Problem details
Show, in full, each line of the data that contains "trigonal".

··· Material for this exercise

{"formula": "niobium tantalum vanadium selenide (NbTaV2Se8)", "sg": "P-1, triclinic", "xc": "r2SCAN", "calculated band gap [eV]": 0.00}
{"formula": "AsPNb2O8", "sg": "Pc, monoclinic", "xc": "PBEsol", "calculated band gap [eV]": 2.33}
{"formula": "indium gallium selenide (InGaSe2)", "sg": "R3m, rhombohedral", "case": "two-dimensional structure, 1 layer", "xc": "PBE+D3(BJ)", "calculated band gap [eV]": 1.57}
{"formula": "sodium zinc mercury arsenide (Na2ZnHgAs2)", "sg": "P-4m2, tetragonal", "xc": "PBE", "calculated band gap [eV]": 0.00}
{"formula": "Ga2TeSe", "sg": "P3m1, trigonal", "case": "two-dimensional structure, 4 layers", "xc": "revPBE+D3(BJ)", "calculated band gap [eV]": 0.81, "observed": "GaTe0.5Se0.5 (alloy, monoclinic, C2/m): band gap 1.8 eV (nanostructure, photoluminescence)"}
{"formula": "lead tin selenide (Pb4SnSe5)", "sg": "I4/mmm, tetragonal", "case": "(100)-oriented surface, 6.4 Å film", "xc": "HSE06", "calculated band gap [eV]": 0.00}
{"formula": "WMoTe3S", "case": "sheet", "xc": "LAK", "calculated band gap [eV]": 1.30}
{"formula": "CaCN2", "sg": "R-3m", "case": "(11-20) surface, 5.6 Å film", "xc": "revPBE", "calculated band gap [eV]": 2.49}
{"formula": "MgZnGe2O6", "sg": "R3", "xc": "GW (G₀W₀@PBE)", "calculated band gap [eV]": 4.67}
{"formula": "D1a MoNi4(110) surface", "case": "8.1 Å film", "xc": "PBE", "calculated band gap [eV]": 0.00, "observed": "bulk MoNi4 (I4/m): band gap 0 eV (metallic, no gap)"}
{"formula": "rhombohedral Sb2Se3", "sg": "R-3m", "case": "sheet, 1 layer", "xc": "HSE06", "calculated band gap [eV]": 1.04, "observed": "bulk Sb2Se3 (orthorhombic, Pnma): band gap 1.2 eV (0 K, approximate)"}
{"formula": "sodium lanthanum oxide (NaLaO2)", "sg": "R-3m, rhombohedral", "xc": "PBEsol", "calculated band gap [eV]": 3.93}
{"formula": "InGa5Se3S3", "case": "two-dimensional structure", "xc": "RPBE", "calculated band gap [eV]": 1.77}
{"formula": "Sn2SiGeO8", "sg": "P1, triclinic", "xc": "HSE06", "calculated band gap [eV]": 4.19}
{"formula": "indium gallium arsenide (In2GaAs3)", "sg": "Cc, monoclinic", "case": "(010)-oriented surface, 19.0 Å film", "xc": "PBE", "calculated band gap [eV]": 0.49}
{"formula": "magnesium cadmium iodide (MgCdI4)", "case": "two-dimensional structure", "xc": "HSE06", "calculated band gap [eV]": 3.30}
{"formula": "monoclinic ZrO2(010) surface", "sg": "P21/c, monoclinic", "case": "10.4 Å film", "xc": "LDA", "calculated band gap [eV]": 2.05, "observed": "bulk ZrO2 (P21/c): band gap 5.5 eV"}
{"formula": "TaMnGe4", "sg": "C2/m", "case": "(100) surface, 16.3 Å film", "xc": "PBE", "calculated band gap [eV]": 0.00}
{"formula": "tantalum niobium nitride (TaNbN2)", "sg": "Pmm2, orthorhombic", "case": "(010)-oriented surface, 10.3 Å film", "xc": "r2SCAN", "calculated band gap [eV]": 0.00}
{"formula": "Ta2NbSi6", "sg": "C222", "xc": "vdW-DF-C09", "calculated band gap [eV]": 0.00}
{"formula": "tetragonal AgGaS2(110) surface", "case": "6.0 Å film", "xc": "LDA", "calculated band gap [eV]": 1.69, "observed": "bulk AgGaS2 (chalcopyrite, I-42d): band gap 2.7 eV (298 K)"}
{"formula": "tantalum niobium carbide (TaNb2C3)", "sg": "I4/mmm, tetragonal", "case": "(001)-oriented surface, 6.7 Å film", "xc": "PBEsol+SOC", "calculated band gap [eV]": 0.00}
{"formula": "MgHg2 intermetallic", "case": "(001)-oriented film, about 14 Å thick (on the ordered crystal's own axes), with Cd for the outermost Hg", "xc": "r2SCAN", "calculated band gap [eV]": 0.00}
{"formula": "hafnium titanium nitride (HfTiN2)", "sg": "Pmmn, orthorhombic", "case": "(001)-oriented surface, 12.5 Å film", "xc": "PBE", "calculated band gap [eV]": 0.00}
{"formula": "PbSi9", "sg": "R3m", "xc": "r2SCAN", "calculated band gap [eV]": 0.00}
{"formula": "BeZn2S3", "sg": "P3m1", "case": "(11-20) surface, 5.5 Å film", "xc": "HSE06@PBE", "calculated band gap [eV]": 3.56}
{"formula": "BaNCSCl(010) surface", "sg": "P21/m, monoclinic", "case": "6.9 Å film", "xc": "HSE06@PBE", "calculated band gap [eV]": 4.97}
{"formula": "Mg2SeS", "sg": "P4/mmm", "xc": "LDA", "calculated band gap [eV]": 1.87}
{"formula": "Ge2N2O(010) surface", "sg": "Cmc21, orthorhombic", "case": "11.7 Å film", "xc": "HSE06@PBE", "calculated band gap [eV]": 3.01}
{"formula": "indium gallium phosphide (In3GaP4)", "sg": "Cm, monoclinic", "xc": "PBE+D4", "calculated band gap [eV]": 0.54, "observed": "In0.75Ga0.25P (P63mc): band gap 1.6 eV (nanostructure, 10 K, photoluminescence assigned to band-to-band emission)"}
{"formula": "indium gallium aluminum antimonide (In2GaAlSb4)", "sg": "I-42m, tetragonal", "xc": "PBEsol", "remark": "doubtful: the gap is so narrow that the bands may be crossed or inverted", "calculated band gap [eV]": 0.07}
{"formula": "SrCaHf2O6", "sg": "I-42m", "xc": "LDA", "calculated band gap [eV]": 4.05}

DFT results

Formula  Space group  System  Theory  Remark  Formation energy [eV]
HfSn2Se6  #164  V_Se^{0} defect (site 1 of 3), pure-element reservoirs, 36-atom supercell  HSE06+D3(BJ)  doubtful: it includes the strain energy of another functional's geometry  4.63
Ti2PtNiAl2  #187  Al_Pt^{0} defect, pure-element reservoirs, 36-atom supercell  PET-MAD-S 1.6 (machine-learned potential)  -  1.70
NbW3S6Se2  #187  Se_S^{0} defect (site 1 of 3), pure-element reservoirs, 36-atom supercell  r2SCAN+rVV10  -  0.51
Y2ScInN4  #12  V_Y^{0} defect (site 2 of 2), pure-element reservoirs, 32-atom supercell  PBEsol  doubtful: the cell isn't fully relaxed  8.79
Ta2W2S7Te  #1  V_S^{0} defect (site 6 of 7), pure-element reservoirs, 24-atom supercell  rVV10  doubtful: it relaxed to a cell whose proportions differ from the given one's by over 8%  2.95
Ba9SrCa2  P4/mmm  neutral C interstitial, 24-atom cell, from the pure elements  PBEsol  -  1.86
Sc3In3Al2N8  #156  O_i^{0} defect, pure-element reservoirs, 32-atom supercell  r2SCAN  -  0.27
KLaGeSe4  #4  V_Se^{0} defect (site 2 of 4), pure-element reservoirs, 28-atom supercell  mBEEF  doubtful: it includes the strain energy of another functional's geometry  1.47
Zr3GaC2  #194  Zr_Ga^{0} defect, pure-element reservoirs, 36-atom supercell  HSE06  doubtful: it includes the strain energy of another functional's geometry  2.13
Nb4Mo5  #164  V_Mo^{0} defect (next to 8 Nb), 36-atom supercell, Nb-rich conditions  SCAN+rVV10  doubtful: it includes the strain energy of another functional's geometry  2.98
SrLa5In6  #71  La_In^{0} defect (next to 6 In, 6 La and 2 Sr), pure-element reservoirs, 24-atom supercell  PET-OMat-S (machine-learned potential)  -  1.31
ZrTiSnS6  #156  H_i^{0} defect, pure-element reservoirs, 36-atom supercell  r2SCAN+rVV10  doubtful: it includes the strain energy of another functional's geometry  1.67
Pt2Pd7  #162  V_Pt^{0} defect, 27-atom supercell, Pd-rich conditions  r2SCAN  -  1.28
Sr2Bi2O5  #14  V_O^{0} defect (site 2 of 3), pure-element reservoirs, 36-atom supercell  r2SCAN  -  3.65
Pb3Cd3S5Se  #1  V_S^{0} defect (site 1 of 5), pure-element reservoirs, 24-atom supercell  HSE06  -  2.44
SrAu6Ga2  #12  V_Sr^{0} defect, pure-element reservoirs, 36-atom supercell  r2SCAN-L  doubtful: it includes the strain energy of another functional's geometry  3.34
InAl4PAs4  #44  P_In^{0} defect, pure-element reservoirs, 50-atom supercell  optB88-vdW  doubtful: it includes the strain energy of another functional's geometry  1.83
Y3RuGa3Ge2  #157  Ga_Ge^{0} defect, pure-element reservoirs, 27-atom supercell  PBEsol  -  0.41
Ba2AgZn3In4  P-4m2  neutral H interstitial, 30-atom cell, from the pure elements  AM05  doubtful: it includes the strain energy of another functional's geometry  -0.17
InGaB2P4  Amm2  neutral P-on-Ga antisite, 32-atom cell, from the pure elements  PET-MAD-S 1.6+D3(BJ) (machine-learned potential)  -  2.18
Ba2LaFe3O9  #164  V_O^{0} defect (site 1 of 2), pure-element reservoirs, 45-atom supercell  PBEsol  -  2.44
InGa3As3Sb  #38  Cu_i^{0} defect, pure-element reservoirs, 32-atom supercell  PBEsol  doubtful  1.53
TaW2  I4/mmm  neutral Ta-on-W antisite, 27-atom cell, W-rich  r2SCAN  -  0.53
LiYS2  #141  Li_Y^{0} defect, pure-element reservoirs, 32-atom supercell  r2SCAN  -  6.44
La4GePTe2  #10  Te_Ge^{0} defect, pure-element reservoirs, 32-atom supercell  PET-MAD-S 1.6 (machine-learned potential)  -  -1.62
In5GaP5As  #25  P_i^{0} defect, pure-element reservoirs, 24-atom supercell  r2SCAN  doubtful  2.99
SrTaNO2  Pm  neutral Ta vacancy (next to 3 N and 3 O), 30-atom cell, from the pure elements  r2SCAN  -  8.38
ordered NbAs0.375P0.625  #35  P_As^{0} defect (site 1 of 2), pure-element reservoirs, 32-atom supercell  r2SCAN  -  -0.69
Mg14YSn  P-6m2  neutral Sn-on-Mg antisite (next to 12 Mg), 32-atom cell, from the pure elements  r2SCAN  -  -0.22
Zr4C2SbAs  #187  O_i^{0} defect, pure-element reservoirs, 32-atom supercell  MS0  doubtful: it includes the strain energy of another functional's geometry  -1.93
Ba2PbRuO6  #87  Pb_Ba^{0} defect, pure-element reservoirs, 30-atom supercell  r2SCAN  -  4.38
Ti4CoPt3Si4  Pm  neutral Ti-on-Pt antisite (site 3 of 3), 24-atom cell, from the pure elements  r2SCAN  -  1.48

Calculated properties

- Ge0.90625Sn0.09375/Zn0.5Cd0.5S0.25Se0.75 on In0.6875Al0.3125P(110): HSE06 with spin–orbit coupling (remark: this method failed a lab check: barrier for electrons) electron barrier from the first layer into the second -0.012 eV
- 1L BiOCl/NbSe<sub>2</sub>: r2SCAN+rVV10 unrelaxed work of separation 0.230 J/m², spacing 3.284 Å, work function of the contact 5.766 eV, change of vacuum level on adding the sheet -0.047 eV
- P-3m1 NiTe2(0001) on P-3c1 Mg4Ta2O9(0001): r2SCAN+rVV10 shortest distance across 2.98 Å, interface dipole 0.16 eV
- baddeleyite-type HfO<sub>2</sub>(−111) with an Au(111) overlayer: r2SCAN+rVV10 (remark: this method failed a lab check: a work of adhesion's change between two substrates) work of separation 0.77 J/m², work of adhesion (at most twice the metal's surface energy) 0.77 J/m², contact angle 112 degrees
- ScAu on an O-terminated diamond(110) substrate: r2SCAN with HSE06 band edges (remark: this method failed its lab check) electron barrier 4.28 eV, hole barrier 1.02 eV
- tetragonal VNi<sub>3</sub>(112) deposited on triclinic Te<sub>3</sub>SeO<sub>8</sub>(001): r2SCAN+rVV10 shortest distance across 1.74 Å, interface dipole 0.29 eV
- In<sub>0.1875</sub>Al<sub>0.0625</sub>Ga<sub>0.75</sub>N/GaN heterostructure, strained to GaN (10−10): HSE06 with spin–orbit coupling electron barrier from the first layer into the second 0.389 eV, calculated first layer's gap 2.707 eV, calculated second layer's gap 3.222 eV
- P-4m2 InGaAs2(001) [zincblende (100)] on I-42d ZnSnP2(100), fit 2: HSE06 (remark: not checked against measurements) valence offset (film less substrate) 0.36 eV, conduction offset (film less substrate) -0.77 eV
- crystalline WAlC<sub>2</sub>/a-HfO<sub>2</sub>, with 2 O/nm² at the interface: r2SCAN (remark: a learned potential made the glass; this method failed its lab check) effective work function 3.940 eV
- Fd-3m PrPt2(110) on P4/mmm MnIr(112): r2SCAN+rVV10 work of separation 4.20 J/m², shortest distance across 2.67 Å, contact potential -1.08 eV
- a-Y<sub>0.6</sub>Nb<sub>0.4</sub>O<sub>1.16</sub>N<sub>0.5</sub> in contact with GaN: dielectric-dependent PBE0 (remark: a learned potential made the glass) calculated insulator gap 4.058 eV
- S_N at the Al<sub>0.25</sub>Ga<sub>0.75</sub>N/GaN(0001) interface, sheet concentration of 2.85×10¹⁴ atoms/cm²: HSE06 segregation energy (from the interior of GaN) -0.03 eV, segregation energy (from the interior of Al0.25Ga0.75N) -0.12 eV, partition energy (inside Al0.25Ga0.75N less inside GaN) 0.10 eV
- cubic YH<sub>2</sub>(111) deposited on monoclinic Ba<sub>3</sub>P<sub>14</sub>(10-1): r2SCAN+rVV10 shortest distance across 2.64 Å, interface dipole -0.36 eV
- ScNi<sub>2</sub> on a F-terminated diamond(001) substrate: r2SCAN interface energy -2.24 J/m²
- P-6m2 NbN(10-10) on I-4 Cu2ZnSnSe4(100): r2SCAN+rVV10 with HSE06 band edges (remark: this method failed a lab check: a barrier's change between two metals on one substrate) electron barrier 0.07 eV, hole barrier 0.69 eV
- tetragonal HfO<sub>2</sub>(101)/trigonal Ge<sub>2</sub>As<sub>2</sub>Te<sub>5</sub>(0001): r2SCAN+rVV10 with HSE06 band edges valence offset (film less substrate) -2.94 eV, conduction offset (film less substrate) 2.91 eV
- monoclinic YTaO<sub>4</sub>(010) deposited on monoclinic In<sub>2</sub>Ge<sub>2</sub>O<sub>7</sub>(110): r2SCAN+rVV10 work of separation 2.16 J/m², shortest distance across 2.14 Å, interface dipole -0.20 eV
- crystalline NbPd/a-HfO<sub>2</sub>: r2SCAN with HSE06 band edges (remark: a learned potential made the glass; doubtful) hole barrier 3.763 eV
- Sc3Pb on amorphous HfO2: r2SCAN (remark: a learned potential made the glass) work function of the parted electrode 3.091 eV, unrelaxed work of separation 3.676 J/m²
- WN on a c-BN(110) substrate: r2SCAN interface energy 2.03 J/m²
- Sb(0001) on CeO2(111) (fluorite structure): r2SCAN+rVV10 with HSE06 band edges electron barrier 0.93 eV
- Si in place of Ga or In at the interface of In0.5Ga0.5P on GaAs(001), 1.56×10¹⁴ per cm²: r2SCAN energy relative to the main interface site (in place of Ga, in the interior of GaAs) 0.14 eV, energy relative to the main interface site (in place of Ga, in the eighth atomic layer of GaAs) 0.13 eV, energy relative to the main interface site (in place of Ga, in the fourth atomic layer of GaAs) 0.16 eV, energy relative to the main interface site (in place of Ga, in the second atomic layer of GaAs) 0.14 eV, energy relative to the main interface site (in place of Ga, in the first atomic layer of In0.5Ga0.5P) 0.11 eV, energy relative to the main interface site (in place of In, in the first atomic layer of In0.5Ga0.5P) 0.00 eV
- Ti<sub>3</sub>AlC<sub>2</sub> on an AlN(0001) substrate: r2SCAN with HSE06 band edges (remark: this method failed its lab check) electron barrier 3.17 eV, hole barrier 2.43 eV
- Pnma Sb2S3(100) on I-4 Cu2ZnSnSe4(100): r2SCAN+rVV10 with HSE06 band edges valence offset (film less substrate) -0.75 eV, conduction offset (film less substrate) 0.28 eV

······

Task response
{"formula": "Ga2TeSe", "sg": "P3m1, trigonal", "case": "two-dimensional structure, 4 layers", "xc": "revPBE+D3(BJ)", "calculated band gap [eV]": 0.81, "observed": "GaTe0.5Se0.5 (alloy, monoclinic, C2/m): band gap 1.8 eV (nanostructure, photoluminescence)"}
- tetragonal HfO<sub>2</sub>(101)/trigonal Ge<sub>2</sub>As<sub>2</sub>Te<sub>5</sub>(0001): r2SCAN+rVV10 with HSE06 band edges valence offset (film less substrate) -2.94 eV, conduction offset (film less substrate) 2.91 eV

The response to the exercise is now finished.